--- EXPLORE THE MATERIAL ---
A. The school-finance article below makes several claims about every school district, every leader, or every school board member. List each one.
B. In the school-finance article below, what term is used for personal lifestyle rising with income until hard financial decisions are always present?
C. According to the school-finance article below, why does the author consider the quotation "Having money isn't everything, NOT having it is" true for the leadership of school districts?

--- PAGE EXTRACT ---
================================

September/October 2021

Money Talk: Three Core Principles to Drive the District Forward

By PJ Caposey

“Having money isn’t everything, NOT having it is.” — Kanye West
I am not positive, but I am pretty sure that I will be the first person to ever quote Kanye West when writing for the Illinois School Board Journal. But, in my experience, there is no comment or quotation that is truer when it comes to executive- and governance-level leadership of school districts.
As the quote indicates, having money will not necessarily make you a successful school district or a successful school board. On the flipside, however, not having the money necessary to do the work, or having had the money and mismanaged it, is almost always the key to being unsuccessful.
Let me explain.
Every school district in Illinois wishes it had more money. This goes for districts spending less than $10,000 per year operationally per student and those spending 2.5 times that. The disparities in school funding and resources are abundant, but every leader I know wants more resources so they can do more for their kids. While whatever amount you have is “never enough,” the harsh reality is that no matter how affluent a district may seem, every leader and school board member will undoubtedly be faced with difficult financial decisions that carry an enormous amount of impact and gravity.
In our personal lives, this is referred to as lifestyle inflation. No matter how much money your family makes, your lifestyle typically rises to the point where difficult financial decisions are omnipresent. The same happens in schools.

================================

--- SUPPLIED ENTRIES ---
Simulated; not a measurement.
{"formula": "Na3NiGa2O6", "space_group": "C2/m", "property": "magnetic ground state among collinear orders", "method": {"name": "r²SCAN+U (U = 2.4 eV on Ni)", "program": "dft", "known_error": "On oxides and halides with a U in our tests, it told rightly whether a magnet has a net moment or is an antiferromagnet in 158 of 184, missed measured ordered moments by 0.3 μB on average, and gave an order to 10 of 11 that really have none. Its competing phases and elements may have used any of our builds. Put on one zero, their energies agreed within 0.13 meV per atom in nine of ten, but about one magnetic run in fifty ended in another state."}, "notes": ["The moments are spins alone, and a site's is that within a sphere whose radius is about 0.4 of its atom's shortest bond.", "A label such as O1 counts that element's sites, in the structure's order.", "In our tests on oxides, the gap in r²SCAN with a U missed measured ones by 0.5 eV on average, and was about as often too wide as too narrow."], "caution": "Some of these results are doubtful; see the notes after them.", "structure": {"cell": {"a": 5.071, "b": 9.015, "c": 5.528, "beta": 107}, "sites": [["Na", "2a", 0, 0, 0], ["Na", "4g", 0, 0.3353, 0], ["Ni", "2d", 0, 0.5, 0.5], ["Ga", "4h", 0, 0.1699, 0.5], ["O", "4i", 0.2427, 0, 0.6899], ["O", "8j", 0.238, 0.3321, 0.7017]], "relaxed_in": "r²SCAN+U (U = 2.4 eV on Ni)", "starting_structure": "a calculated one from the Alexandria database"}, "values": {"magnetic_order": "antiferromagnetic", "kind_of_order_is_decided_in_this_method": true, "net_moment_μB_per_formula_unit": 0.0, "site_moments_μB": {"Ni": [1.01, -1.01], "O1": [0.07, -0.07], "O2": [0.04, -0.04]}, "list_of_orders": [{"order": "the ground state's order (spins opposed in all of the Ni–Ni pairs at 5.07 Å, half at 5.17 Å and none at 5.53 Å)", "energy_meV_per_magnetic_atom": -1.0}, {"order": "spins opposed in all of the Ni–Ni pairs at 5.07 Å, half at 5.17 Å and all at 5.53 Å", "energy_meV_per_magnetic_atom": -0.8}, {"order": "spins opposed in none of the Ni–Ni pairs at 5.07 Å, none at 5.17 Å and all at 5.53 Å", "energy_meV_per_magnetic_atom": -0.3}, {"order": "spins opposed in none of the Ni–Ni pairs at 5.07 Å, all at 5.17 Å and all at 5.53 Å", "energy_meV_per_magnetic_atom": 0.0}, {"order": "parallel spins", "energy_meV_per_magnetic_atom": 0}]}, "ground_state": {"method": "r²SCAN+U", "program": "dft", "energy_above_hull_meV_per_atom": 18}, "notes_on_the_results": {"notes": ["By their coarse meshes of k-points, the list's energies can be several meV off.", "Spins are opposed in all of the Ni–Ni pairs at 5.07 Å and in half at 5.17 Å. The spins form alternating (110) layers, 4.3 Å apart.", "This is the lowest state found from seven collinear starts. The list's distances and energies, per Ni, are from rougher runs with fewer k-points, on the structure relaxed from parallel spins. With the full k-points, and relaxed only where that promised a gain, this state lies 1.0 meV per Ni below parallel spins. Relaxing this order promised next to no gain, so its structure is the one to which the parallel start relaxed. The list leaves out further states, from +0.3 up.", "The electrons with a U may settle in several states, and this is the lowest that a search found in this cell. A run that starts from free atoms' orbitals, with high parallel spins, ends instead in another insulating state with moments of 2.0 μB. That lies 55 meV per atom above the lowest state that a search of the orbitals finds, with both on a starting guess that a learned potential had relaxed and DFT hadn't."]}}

================================

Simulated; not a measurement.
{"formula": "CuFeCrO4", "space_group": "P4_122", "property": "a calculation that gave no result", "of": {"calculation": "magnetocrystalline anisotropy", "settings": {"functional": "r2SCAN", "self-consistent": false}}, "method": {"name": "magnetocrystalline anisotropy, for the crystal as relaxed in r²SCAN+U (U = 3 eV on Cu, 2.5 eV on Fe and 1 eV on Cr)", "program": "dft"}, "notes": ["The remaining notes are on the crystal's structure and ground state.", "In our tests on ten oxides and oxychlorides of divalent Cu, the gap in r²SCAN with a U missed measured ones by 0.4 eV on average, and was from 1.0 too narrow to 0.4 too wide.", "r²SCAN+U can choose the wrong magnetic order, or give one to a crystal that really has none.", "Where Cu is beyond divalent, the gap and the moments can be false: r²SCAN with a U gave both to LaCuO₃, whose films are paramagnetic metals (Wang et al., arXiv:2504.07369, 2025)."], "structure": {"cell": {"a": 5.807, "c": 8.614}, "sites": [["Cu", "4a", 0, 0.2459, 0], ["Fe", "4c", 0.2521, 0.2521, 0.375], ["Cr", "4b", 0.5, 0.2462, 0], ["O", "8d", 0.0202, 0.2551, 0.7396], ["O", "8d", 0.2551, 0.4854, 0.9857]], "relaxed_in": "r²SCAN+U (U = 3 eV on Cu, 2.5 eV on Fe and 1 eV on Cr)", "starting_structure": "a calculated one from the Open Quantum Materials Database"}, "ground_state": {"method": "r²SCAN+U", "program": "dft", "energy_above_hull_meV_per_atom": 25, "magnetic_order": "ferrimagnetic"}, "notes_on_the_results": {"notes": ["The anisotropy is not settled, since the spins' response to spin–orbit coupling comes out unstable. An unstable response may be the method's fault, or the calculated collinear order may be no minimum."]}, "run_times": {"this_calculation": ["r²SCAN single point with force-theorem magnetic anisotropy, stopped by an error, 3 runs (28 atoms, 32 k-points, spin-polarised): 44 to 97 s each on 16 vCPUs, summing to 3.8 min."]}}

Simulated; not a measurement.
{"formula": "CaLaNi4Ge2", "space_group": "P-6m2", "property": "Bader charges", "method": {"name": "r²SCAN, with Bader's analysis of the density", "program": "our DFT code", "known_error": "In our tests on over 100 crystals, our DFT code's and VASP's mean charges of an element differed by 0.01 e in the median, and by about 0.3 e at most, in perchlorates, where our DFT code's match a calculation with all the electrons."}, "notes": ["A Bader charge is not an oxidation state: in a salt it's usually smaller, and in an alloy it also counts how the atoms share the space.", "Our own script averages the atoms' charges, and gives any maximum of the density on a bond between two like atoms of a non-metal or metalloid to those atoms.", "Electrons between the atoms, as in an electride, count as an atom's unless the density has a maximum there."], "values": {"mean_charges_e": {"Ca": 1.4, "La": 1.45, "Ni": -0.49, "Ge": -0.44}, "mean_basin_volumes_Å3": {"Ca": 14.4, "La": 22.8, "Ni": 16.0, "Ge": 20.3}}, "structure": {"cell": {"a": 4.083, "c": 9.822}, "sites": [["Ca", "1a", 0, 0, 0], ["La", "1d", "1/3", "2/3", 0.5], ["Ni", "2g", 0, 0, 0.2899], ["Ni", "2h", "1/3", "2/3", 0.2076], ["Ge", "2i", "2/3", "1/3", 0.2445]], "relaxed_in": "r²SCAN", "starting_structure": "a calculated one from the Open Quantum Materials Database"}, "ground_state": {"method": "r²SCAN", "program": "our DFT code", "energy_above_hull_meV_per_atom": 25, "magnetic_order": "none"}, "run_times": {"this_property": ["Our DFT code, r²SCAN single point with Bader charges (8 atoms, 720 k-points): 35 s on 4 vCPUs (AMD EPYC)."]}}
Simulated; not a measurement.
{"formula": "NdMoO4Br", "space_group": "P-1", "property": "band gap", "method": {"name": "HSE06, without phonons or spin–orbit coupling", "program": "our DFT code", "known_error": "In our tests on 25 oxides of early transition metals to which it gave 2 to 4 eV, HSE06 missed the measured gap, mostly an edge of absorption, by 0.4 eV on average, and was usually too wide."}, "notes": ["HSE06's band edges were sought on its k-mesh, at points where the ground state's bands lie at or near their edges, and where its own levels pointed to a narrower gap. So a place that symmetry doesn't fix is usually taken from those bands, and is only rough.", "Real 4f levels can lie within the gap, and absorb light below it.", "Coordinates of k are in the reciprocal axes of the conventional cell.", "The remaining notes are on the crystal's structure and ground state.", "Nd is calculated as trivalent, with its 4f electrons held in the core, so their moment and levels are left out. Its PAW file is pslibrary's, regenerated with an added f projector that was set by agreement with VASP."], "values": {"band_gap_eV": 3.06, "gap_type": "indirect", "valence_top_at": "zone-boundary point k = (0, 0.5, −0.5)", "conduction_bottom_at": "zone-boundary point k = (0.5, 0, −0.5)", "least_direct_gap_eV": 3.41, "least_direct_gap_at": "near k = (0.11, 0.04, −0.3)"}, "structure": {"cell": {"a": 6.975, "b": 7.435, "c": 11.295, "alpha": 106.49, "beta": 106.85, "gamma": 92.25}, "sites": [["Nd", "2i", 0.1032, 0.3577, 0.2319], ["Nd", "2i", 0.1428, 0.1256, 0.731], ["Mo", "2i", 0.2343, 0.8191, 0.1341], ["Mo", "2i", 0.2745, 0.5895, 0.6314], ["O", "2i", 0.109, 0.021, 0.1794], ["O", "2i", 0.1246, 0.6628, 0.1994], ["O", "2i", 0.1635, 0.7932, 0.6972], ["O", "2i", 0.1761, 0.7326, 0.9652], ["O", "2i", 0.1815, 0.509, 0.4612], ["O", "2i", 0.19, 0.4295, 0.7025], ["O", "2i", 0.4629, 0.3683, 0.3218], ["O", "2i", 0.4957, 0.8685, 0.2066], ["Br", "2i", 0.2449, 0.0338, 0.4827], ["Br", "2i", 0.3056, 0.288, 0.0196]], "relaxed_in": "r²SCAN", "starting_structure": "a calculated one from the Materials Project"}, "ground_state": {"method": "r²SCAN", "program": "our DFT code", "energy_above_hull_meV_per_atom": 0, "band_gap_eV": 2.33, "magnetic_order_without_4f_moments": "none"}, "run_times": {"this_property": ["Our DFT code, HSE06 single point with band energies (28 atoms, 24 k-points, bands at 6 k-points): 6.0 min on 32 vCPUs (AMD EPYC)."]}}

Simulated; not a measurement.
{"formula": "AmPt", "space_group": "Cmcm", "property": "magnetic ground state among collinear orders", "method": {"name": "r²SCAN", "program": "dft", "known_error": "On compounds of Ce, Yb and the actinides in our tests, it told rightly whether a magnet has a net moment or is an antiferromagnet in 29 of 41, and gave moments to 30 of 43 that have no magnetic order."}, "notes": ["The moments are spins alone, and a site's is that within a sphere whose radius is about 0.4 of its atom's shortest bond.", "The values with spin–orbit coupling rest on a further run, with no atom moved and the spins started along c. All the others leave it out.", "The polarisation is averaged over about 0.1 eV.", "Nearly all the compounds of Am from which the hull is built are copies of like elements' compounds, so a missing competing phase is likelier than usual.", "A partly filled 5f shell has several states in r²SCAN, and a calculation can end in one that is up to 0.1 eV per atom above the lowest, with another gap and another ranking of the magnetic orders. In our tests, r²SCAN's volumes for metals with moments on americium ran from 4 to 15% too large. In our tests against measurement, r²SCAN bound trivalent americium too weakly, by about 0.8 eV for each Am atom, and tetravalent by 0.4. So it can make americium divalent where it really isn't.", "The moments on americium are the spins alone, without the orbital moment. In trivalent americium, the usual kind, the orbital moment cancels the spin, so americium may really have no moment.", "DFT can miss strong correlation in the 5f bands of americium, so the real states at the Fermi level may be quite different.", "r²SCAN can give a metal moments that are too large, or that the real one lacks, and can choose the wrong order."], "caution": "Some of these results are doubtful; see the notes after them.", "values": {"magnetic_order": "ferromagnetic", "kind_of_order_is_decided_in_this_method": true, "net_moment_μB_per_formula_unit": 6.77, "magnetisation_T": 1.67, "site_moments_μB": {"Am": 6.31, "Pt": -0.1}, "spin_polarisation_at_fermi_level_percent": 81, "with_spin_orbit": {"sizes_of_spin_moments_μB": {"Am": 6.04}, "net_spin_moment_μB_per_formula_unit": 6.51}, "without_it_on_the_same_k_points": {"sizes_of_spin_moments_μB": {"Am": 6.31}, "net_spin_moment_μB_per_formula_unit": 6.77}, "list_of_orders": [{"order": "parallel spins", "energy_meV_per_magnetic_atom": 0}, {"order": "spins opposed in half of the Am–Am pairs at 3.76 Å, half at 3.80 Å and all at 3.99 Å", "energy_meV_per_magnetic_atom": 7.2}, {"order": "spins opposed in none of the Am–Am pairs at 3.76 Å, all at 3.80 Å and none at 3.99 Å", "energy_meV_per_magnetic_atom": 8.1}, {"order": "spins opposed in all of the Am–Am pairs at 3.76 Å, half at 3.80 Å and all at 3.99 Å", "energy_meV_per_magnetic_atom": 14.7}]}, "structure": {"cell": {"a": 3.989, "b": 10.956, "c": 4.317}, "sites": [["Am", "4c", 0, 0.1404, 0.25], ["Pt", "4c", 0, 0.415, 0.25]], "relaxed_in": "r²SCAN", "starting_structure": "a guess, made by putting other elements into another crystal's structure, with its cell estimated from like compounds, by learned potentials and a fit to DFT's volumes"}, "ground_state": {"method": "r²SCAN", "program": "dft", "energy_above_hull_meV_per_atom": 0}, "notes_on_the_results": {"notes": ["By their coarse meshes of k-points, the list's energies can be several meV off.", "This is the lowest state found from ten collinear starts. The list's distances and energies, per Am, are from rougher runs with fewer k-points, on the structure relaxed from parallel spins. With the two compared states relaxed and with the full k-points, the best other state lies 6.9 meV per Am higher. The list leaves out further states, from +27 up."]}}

================================

--- SOLUTIONS TO THE EXERCISE ---
A.
- Every school district in Illinois wishes it had more money.
- Every leader the author knows wants more resources so they can do more for their kids.
- Every leader and school board member will undoubtedly face difficult financial decisions that carry an enormous amount of impact and gravity.

B. Lifestyle inflation.

C. Having money will not necessarily make a school district or school board successful. However, not having the money needed to do the work, or having had it and mismanaged it, is almost always the key to being unsuccessful.